- Task: Do these statements agree with the blog posts below? For each one, answer yes or no and quote the deciding words exactly. 1. The writer would like to go to the sales team. 2. The writer had not been back to the blog for 3 weeks. 3. The writer once promised not to post anything sad on the blog.

Thursday, March 22, 2012

|| .:: Think! Think!! Think!!! ::. ||

Think Think Think and Think...
A part from solve the technical problems,
you need to prepare to solve the management problems..
It's like back to my olden days..
every time, my brain is working at it's maximum speed..
to be able to think ahead of others..
I don't like this kind of environment..
It's unhealthy for me and for the people around me..
that's why I never want to go to sales team..
I may be able to bullshit quite well, but
I really don't wish to play the "management" games..
I'm tired.. I switch to technical because I was trying to hide from this cruel game..
but now, I'm involve with this game again..
this time, it's double attack..
Technical + Management Game..
This isn't fun at all..
I'll be much older.. physically, mentally and emotionally..
Question.. Why me..
Can I just quit the management games just focus on technical part alone?
I'm not that strong as your eyes tells you so..
I'm just like a glass..
from far, you thought that I am as cold and as hard the glass..
but what I really am.. you have an answer in your heart..
ArgghhHH~!!!
This blog, is going to be a sad & unhappy posting again..
I once promise myself not to post anything sad here..
but seems like I have broken my promise..
Well, at least it's a place for me to release some of my struggles..
where it's impossible for me to say it out..
Let's find some nice picture to post here to cheer the blog up~!
PS: as well as me.. ^^
I want to be the special one, Can I?

Wednesday, March 21, 2012

|| .:: Who what where am I now ::. ||

Last post was "Time, Flies"..
I've back for only 3 weeks and another journey begin..
3 weeks I have not been back to my blog..
reason being I was busy all the time..
I didn't even get a proper rest at home to be honest..
Life, what is life..
Being in a situation where you just listen to others,
without taking charge of it and it is life?
Or paying you more and expect you do even more than what is being paid?
All these, is it worth your price of life??
Is it worth my price of life?
I can only be 26 and 9 months 2 days for once!!!
is that really worth my time by paying me that amount?
Life, is it just about learning and achieving at a higher level every year?
I'm a little tired of doing so already..
Been in the working for the 6 years this year,
I'm starting to get bored of achieving this and that..
What am I achieve it for?
Do I need to prove to someone else that I'm capable?
Do I really need?
I'm tired and sick of that already..
As for the time being,
whatever works comes to me, I'll just do my part..
and understand life more.. by enjoying it with the important people by your side..

- Extracted records:

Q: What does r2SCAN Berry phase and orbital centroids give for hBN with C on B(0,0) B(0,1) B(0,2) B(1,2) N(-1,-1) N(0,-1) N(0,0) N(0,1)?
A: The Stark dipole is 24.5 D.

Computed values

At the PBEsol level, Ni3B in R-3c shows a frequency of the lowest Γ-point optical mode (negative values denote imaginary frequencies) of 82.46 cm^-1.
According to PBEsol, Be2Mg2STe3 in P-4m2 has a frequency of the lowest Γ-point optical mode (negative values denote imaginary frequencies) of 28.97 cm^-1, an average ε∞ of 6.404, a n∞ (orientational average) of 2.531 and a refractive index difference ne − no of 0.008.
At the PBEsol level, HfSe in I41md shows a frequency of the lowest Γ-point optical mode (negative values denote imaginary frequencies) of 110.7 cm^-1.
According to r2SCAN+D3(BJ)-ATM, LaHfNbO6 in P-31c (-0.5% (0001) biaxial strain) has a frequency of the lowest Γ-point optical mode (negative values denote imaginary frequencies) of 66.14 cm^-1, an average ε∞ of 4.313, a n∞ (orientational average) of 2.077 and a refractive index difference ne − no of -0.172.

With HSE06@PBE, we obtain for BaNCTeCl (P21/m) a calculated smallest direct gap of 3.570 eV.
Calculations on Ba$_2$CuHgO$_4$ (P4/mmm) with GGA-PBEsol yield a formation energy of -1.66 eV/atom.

--

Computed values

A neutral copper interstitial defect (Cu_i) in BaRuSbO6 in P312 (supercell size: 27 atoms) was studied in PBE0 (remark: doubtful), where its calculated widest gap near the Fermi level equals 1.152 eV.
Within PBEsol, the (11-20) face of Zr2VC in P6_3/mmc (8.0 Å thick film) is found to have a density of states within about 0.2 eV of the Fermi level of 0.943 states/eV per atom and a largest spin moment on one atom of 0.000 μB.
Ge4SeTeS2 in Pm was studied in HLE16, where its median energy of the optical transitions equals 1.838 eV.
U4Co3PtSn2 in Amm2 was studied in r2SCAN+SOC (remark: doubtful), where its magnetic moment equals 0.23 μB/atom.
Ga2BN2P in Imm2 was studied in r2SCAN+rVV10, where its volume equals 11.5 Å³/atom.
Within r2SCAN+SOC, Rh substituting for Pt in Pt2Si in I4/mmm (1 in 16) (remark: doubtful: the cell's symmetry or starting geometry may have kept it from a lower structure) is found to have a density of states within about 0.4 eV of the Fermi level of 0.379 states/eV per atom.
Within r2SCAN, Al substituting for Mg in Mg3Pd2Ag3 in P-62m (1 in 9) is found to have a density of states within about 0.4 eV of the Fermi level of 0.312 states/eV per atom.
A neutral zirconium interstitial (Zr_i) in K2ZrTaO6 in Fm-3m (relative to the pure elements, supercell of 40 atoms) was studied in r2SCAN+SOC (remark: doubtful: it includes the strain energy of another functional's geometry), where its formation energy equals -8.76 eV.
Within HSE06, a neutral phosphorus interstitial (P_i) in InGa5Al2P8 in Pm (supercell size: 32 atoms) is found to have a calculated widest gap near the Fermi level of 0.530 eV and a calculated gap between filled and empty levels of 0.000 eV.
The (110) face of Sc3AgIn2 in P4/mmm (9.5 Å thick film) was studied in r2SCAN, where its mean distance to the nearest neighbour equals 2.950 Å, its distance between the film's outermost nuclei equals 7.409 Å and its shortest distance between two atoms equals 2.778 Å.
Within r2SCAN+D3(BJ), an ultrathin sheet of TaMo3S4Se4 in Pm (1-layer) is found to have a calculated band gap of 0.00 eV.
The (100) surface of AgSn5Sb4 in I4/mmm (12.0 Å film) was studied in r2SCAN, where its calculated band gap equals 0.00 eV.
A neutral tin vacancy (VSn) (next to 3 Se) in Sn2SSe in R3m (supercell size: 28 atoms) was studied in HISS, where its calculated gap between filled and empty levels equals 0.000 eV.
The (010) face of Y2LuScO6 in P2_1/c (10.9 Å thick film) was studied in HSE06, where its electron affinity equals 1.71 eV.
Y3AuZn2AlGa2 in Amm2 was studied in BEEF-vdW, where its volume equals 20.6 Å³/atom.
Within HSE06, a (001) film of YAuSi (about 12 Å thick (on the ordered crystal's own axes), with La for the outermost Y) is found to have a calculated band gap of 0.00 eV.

* * *

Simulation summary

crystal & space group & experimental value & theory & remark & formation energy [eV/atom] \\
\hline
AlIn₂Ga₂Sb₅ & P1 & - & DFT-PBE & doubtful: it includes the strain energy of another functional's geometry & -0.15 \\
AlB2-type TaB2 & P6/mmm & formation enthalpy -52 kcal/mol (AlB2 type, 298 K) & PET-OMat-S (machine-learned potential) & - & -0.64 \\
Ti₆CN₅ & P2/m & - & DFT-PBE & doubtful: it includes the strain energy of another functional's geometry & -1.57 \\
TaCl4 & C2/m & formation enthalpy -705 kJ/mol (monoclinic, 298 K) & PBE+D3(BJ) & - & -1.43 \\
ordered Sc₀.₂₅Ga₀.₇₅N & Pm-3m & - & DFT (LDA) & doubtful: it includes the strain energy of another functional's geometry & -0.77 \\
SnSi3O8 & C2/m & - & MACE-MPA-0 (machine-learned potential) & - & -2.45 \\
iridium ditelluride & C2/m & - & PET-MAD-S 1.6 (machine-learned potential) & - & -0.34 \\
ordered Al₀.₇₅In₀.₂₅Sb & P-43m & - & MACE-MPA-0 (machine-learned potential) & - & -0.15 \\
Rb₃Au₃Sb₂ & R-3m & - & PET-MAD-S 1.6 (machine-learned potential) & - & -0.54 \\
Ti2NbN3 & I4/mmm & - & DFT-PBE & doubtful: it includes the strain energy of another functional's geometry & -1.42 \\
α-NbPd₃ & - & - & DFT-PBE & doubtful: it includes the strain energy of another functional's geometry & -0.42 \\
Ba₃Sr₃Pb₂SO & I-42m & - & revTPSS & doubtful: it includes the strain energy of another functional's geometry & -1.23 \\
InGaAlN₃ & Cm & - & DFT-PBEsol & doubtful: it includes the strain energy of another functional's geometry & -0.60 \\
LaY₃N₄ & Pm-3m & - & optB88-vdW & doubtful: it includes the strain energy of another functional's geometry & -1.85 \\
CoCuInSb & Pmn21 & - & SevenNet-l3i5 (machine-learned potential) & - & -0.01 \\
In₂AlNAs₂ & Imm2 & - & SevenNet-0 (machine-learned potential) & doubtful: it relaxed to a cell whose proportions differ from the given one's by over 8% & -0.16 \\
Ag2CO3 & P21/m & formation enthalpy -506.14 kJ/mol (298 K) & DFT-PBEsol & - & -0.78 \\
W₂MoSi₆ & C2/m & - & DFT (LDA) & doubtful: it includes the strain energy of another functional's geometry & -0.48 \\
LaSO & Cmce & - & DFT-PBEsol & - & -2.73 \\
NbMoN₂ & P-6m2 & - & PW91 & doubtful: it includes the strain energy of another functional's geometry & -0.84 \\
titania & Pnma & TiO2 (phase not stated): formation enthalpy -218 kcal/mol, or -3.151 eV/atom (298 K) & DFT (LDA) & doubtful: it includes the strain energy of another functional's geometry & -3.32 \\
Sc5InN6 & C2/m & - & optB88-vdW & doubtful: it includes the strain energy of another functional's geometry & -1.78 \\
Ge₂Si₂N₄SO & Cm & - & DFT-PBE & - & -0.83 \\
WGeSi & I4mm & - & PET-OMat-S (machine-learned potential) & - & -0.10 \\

- Output of the exercise:
1. No: "I never want to go to sales team"
2. Yes: "3 weeks I have not been back to my blog"
3. Yes: "I once promise myself not to post anything sad here"